What a legally nonsensical, morally abhorrent decision.

I mean, I also disagree with the decision on principle, but I wouldn't go that far. Perhaps it's morally abhorrent in furthering the unitary executive dogma, but if that's the case, then it's the Vesting Clause itself which is morally abhorrent here, in which case the correct remedy would be a constitutional amendment.

The clear issue here was that the CFPB had rule-making authority and enforcement power and a director that couldn't be removed at-will, which was unprecedented & didn't fall in line with the traditional scope of regulatory authority as based on the Vesting Clause: that "[t]he executive power shall be vested in a President of the United States." With that in mind, it's reasonable to not want an individual making political decisions that potentially tie the hands of the executive when the executive didn't appoint said individual. At least with a multimember board, power is diffused whereas the CFPB has just been run by a Director as its own fiefdom. That's really all there was to it.

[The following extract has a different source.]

First-principles data

At the MACE-MPA-0 (machine-learned potential) level, cubic Lu2O7Os2 (space group Fd-3m) shows an atomic volume of 12.0 Å3/atom.
According to DFT (PBEsol), monoclinic As3LiO8 (space group C2/m) has a calculated min. direct gap of 1.485 eV.
According to vdW-DF2, monoclinic Co2Mg3Y2 (space group C2/m) has a DOS near E_F (about ±0.2 eV) of 0.827 states/eV per atom.
According to PBEsol+SOC, tetragonal ClNdO4Sb2 (space group P4/mmm) has a magnetic moment per atom of 0.36 μ_B/atom.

At the end of the day, this decision is still legally sound because it was just the Supreme Court determining that Congress doesn't have the constitutional authority to create an executive agency headed by a single individual whom the President can't dismiss at-will, which is a reasonable determination given that the structure of the CFPB itself is reasonably objectionable in vesting so much authority in such a single individual who isn't accountable to the political process.

That's a fair point. I do strongly disagree with this reading of the vesting clause. I'd argue that the nature of the executive power (which is about executing Congress' will) entails that even if the executive power is "vested" in the President, Congress is entitled to determine and circumscribe what that power entails. The President already possesses a check on Congress in the form of the legislative veto.

Nevertheless, I admit that calling the decision nonsensical was a bridge too far. I guess I'm just bitter that the Louisiana abortion decision (which, while I agree with it substantively, was decided on laughable grounds) is getting all the spotlight and earning Roberts more liberal brownie points, while the Court's broader project to remove all barriers on corporate overlordship over society continues apace.

Well it seems to me that Justices always get more liberal brownie points for social issues decisions than decisions on voting rights/criminal rights/economics.

Isn't Anthony Kennedy remembered more as "MARRIAGE EQUALITY GUY!!!" than as "the cuck who let all the corporations spend as they will in Citizens United"?